“Muscles are coded as masculine; bruises and sore spots and combat sports in general are not signifying femininity to most people. But I liked my body this way because it was a by-product of doing what I love…” – from my post: Sarah Conner & My Egg Donation: The “Sacrifice” of Body For Muay Thai
Sylvie’s quote about physical acceptance has stuck with me since I first read it. To me , it’s a dynamic way to embracing one’s own body and being able to transcend an image that has been created outside of oneself. By using Sylvie’s quote as a guide, it allows one to take ownership of their body because it begins with the question “What do I love to do?” Once someone has found that and understands their body is a consequence of this choice, it can make it easier to dismantle any other body image that is presented to them as the ideal.
As someone who has struggled with body image, my brain has changed since I read Sylvie’s quote. I used to look at actor’s portraying super heroes in movies and felt inadequate in size and muscularity. Now, I look at myself in the mirror after I perform and practice music and tell myself “This is how my body is molding and responding to how I enjoy spending my time.” Though my insecurities are not completely gone I have started on a path to accepting myself in a way that I hadn’t before I read Sylvie’s quote.
I wanted to create a video conceptualized around this quote in the hopes of inspiring someone in the way Sylvie has inspired me. All the fighters in this video have the love of Muay Thai in common. Despite the common thread of Muay Thai between them, all of their bodies are visually different. I’m hoping the video illustrates two things: 1. Everyone’s body has their own way of adapting 2. All the fighter’s bodies are beautiful not because they adhere to a particular standard but because the practice of what they love is woven throughout their being.
– Paul Payabyab-Cruz | Member of Punskription and Director of “Three Words” Video
Growing up as a cis woman in America, I’ve always been very conscious of my body and how it looks. Less so how it works, but definitely how it looks. I’ve always been very active, playing soccer as a kid and growing up a very “outdoor” childhood, but in youth it’s very easy to take for granted that your body allows you to take part in these kinds of activities and it never occurred to me that I was fast because I was small, or strong for my size; it just mattered that I wasn’t the qualities that were widely appealing: tall, willowy… whatever.
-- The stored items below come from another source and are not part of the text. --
{"formula": "non-crystalline magnesium calcium silicon oxynitride (Mg0.56Ca0.23Si0.21O0.807N0.269)", "xc": "ML-r²SCAN+rVV10", "remark": "a learned potential made the glass", "mass density (ρ) [g/cm³]": 2.9}
{"formula": "non-crystalline indium tin zinc oxide (Sn/(In+Sn+Zn) = 0.34, Zn/(In+Sn+Zn) = 0.05)", "xc": "ML-r²SCAN+rVV10", "remark": "a learned potential made the glass", "mass density (ρ) [g/cm³]": 6.7}
{"formula": "non-crystalline Te0.42Ge0.37Se0.14Si0.07", "xc": "ML-r²SCAN+rVV10", "remark": "a learned potential made the glass", "mass density (ρ) [g/cm³]": 5.0}
{"formula": "non-crystalline YLaOx (Y:La = 54:46)", "xc": "ML-r²SCAN+rVV10", "remark": "a learned potential made the glass", "mass density (ρ) [g/cm³]": 5.6}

{"compound": "Mg₂Bi₄TeSe", "space_group": "No. 166", "method": "ML-r²SCAN+rVV10", "bulk modulus [GPa]": 42}
{"compound": "Y₂ZnNiO₆", "space_group": "No. 148", "method": "ML-r²SCAN+U", "electronic permittivity": 7.3}
{"compound": "NaSb", "space_group": "No. 11", "system": "(101̄)-oriented surface", "method": "an ML model of the study of adsorption in HSE06 (starting from r²SCAN+rVV10's structures)", "adsorption energy of CO by HSE06 [eV]": -0.1}
{"compound": "amorphous S₀.₆₅Se₀.₃₂Si₀.₀₃", "method": "ML-r²SCAN", "remark": "a learned potential made the glass", "static dielectric constant": 5.4}
{"compound": "ZnS2O6Cl2", "space_group": "P-3", "method": "ML-r²SCAN+rVV10", "mean electron mass [electron masses]": 1.0}
{"compound": "ML MoS₂ in contact with Sb (0001)", "method": "ML-r²SCAN+rVV10 with HSE06 band edges", "remark": "this method failed a lab check", "electron barrier [eV]": 0.2}
{"compound": "amorphous N74W26 oxide", "method": "ML-r²SCAN with HSE06's shift", "remark": "a learned potential made the glass; this method failed a lab check", "predicted Tauc gap [eV]": 4.0}
{"compound": "Y₄Fe₂Si₇Pd₃", "space_group": "No. 2", "system": "(013)-oriented surface", "method": "an ML model of the study of adsorption in HSE06 (starting from r²SCAN's structures)", "adsorption energy of OH by HSE06 [eV]": -1.5}
{"compound": "BaTiTlPO6", "space_group": "P63/mmc", "method": "ML-r²SCAN", "remark": "without LO-TO splitting", "top optical phonon [cm⁻¹]": 1071}
{"compound": "strontium orthophosphate", "space_group": "No. 14", "method": "ML-r²SCAN", "shear modulus [GPa]": 35}
{"compound": "rock-salt HoN (100) with a hexagonal MoC (101̄1) overlayer", "method": "ML-r²SCAN+rVV10 with HSE06 band edges", "remark": "this method failed a lab check; 4f levels left out", "electron barrier [eV]": -0.2}
{"compound": "Ac₃CRh₃", "space_group": "No. 123", "system": "(101)-oriented surface", "method": "ML-PBEsol", "work function [eV]": 2.7}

In my 20’s I discovered and started training in Muay Thai. It gradually took over my life and in the 8 years I’ve been dedicating myself to the art form and the sport, my consciousness of both my body and my self have shifted dramatically. As a woman, the expectations for how I should look or my responsibility to be sexually appealing to a hetero- male gaze is the same as it’s always been, but my giving two shits about those expectations have changed. I live in a culture that isn’t the one I was raised in (Thailand now) and where the physical attractiveness of young women is unabashedly linked to their value, so I’m very aware of all the ways in which I don’t fit those expectations. Happily, because I spend so much time in my sport, my interest in having the body that suits my love for performing this art outweighs my interest in any moment spent outside of that context. In the same ethic of Aristotle’s quote that “We are what we repeatedly do. Excellence, then, is not an act, but a habit,” the way I look is the direct result of doing what I love, repeatedly. My muscles may be flagged as masculine and unappealing to the expected feminine forms, but they do something, they are for something, and that something is for me. That means a lot to me.
above, music video for the Punskription song “Three Words”
A few months before the video debuted, I was alerted by the group Punscription that a music video for a song called “Three Words” was inspired by a quote from one of my blog posts on this very subject. When I finally saw the video I was delighted by the aggressive hook in the lyrics, but it was also inspiring to see the video, in which women who train in Muay Thai threw punches, kicks and knees in shadow (mostly) with intention. Their bodies are beautiful and strong but they’re not shot with a focus on spread-leg high kicks or knees; the bodies are doing what these women love to do. Far more often we see female athletes’ bodies sexualized by taking those bodies out of context, stripping them down and oiling them up to get a nice gleam off the muscle but making sure to keep everything real soft. A fish, gleaming with its silver scales, is quite appetizing on a plate; but when you let it loose in water you see what all that smooth form is actually for. And that’s far more interesting, more beautiful, more inspiring. The women in this video aren’t de-sexualized, but there’s a balance of things which could be manipulated to be purely sexual: focus on the mouth, focus on limbs and proximity to other bodies – and they are sexual because people are sexual, rather than being fetishized. And quite frankly, those three words are pretty awesome, and a political reversal.
The video was filmed at Chok Sabai gym, a NY gym which is owned by Kru Natalie Fuz and has a mission of inclusion and LGBTQ celebration.